During the 19th Century, there was an awakening (“Rilindja”) of Albanian identity. The Albanian language was taught in schools in Tirana in 1889. On 26 November 1912, the people of Tirana hoisted the Albanian flag to end the rule of the Ottoman Turks. On 8 February 1920, the provisional government formed at the Congress of Lushje moved to Tirana, then a town of 7,000 inhabitants, and became the country’s capital. The Italians occupied Albania in 1939 and built several buildings for their administration and residence in Tirana during their rule. In November 1941, Enver Hoxha, with other Albanian Communists, founded the Communist Party of Albania here. The town became the centre of the Albanian Communists’ activities to mobilise its people to fight the Italian fascists and later Nazi Germans. Tirana was liberated on 17 November 1944 after a fierce battle against the German forces.

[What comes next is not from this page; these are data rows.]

Simulation summary

1. rhombohedral zinc silicon nitride [R-3m]: RPA@r²SCAN E_form -0.48 eV/atom
2. tetragonal K2CdGeS4 [I-4]: DFT-r2SCAN frequency of the lowest Γ-point optical mode (negative values denote imaginary frequencies) 59.91 1/cm, mean electronic dielectric constant ε∞ 4.186, isotropically averaged refractive index n(λ → ∞) 2.046, birefringence Δn (ne − no) -0.096
3. cubic ZrCu2Hg [Fm-3m]: r²SCAN+SOC E_form -0.20 eV/atom
4. monoclinic InBY4Sb6 [Cm]: r²SCAN+SOC E_form -0.45 eV/atom
5. rhombohedral ordered Sn0.25Si0.25Ge0.5 [R3m]: DFT-PBEsol electronic DOS in a window of about ±0.2 eV centered on the Fermi energy 0.057 states/eV per atom
6. monoclinic Ti4NbWAl6 [C2/m]: r²SCAN+D3(BJ)-ATM electronic DOS in a window of about ±0.4 eV centered on the Fermi energy 0.625 states/eV per atom
7. monoclinic Nb6C2ON3 [Cm], (001)-plane biaxial strain: +2.4%: DFT-HSE06 calculated band gap Eg 0.00 eV
8. rhombohedral Ti3N [R-3c]: DFT-PBEsol B0 167 GPa
9. tetragonal Cs2K2Mg4SbAs3 [I4mm]: DFT-r2SCAN frequency of the lowest Γ-point optical mode (negative values denote imaginary frequencies) 49.86 1/cm
10. monoclinic Ba2MgCaSe4 [P2/m]: DFT-r2SCAN ε(0) 17.3
11. trigonal CoAuIn3 [P3m1], at a pressure of 3 GPa: DFT-HSE06 calculated band gap Eg 0.00 eV
12. tetragonal NbIrCo2 [P4/mmm]: DFT-r2SCAN frequency of the lowest Γ-point optical mode (negative values denote imaginary frequencies) 151.5 1/cm, phonon contribution to the basal-plane electrical resistivity at 300 K 11.39 μΩ cm, phonon-induced electrical resistivity in the c direction at 300 K 9.593 μΩ cm, total EPC strength λ 0.214, mean free path le of conduction electrons at 300 K 12.72 nm
13. monoclinic CdZn3S3Te [Cm], -1.5% axial strain in the [100] direction: DFT-HSE06 (remark: without LO-TO splitting) highest optical phonon frequency at Γ 304 1/cm
14. trigonal Rb2LaAgI6 [P-3m1], in the Cs2LaAgI6 lattice: DFT-PBEsol mean electronic dielectric constant ε∞ 4.092, isotropically averaged refractive index n(λ → ∞) 2.023, birefringence Δn (ne − no) 0.044
15. tetragonal HfZrZn2Cu2Al2 [P-4m2]: HSE12s electronic DOS in a window of about ±0.2 eV centered on the Fermi energy 0.246 states/eV per atom
16. Cs2SeF2Cl4 [I4/mmm], +2.25% uniaxial strain along [110]: DFT-HSE06 calculated minimum direct band gap 3.804 eV
17. monoclinic YLuTa2O8 [C2]: DFT-PBEsol ε(0) 19.7
18. hexagonal Mg2AgAl [P63/mmc]: EAM (force field) (remark: without LO-TO splitting) highest optical phonon frequency at Γ 291 1/cm
19. tetragonal Cu2GaAlSe4 [I-4], shear strain of +1.8% between the [110] and [001] directions: DFT-PBEsol (remark: without LO-TO splitting) highest optical phonon frequency at Γ 345 1/cm
20. Cs3AuBr2 [I4/mmm]: DFT-PBEsol direction-averaged hole mass mh (harmonic mean) 0.800 m0, polycrystalline shear modulus in the Voigt-Reuss-Hill approximation 5.30 GPa, VRH Young's modulus 13.81 GPa, elastic stiffness coefficient c11 18.50 GPa, elastic stiffness coefficient c12 13.27 GPa
21. trigonal Ni2AgCuIn2 [P3m1], (11-20)-plane biaxial strain: -1%: HSEsol electronic DOS in a window of about ±0.2 eV centered on the Fermi energy 0.323 states/eV per atom, strain energy 1.850 meV per atom, mean biaxial stress (tension positive) -2.045 GPa
22. tetragonal Pt2AuZn3 [P4/mmm], at a pressure of 3 GPa: DFT-HSE06 (remark: without LO-TO splitting) highest optical phonon frequency at Γ 217 1/cm
23. cotunnite strontium fluoride: DFT (LDA) (remark: without LO-TO splitting) highest optical phonon frequency at Γ 389 1/cm; vs measured: SrF2 (fluorite, Fm-3m): highest zone-centre phonon = 383 cm⁻¹ (300 K)
24. orthorhombic WMo5 [Cmmm]: optPBE-vdW electronic DOS in a window of about ±0.2 eV centered on the Fermi energy 0.619 states/eV per atom
25. monoclinic PtAl7 [C2/m]: SCAN electronic DOS in a window of about ±0.2 eV centered on the Fermi energy 0.325 states/eV per atom
26. tetragonal MgZr2Rh [P4mm]: DFT-PBEsol (remark: without LO-TO splitting) highest optical phonon frequency at Γ 284 1/cm
27. anhydrous copper nitroprusside (FeCuC5N6O), (001)-plane biaxial strain: +2.4%: SevenNet-l3i5+D3(BJ) (machine-learned potential) (remark: doubtful: it relaxed to a cell whose proportions differ from the given one's by over 8%) strain energy -4.388 meV per atom, mean biaxial stress (tension positive) 0.464 GPa
28. monoclinic RbTlCuAuI4 [C2], uniaxially strained by +1% along [100], zero transverse strain: DFT-PBEsol calculated band gap Eg 2.23 eV
29. Ca4SnTe5 [I4/mmm]: MACE-MPA-0 (machine-learned potential) polycrystalline shear modulus in the Voigt-Reuss-Hill approximation 23.19 GPa, VRH Young's modulus 57.22 GPa, elastic stiffness coefficient c11 65.91 GPa, elastic stiffness coefficient c12 28.50 GPa, elastic stiffness coefficient c13 12.84 GPa, elastic stiffness coefficient c33 81.91 GPa
30. trigonal AuGeBi [P3m1]: r²SCAN-L average volume per atom 24.0 Å^3/atom
31. monoclinic NaAlSe2 [C2], -2.4% axial strain in the [010] direction: DFT-HSE06 calculated minimum direct band gap 3.791 eV
32. CuAu-type copper indium sulfide, biaxially strained by +3% in the (110) plane, cell otherwise fixed: DFT-HSE06 calculated band gap Eg 1.02 eV; vs measured: unstrained CuInS2 (chalcopyrite, I-42d): band gap = 1.53 eV (300 K)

The city’s appearance has changed since World War II, with the old city quarters demolished; the old bazaar went in 1959. During the 1960s the city centre was improved, with a Cultural Palace and Theatre of Opera and Ballet built-in 1966. Skanderbeg’s equestrian statue was erected in 1968 on Skanderbeg Square (Sheshi Skënderbej) to replace Stalin’s statue. The fascinating National Museum of History is at the other end of the square with its socialist-realist mosaic on the front wall, the communist star now removed from the flag. Opposite the museum stood a 30 metres high bronze statue of Enver Hoxha; it was torn down on 21 February 1991 by a jubilant pro-democracy crowd. Tirana is now a very colourful city and quite a contrast with the drab grey place it was in communist times. Many of its Stalinist apartment blocks have now been painted in stunning colour. While in Socialist Albania, private car ownership was all but impossible, the city now has traffic jams. One of the strangest buildings is the Pyramid, which started as a museum dedicated to communist dictator Enver Hoxha; his daughter and son in law designed it. After the fall of communism, it became a convention centre but now seems derelict. Just in front of it hangs the Bell of Peace, forged from bullet cases collected by Albanian schoolchildren during the anarchy that gripped the country in 1997.
Blloku was the exclusive neighbourhood where the communist rulers lived; it was forbidden to mere citizens until 1991. Now it is a trendy neighbourhood with nightclubs and restaurants. The bungalow that was the residence of Enver Hoxha is still there, although not open to the public. The nearby Sky Club Panoramic Bar and Restaurant on the top floor of an office block gives a great view over Blloku and the rest of Tirana. On the southwestern part of the city, at the end of the wide Bulevardi Dëshmorët e Kombit is the University of Tirana. Behind the University is Parku Kombëtar, with a memorial for British servicemen who died in the Second World War. Another memorial honour the Frashëri brothers (Abdul, Naim and Sami), who were the driving force behind the Rilindja Kombëtarë, the Albanian National Renaissance movement at the end of the 19th Century.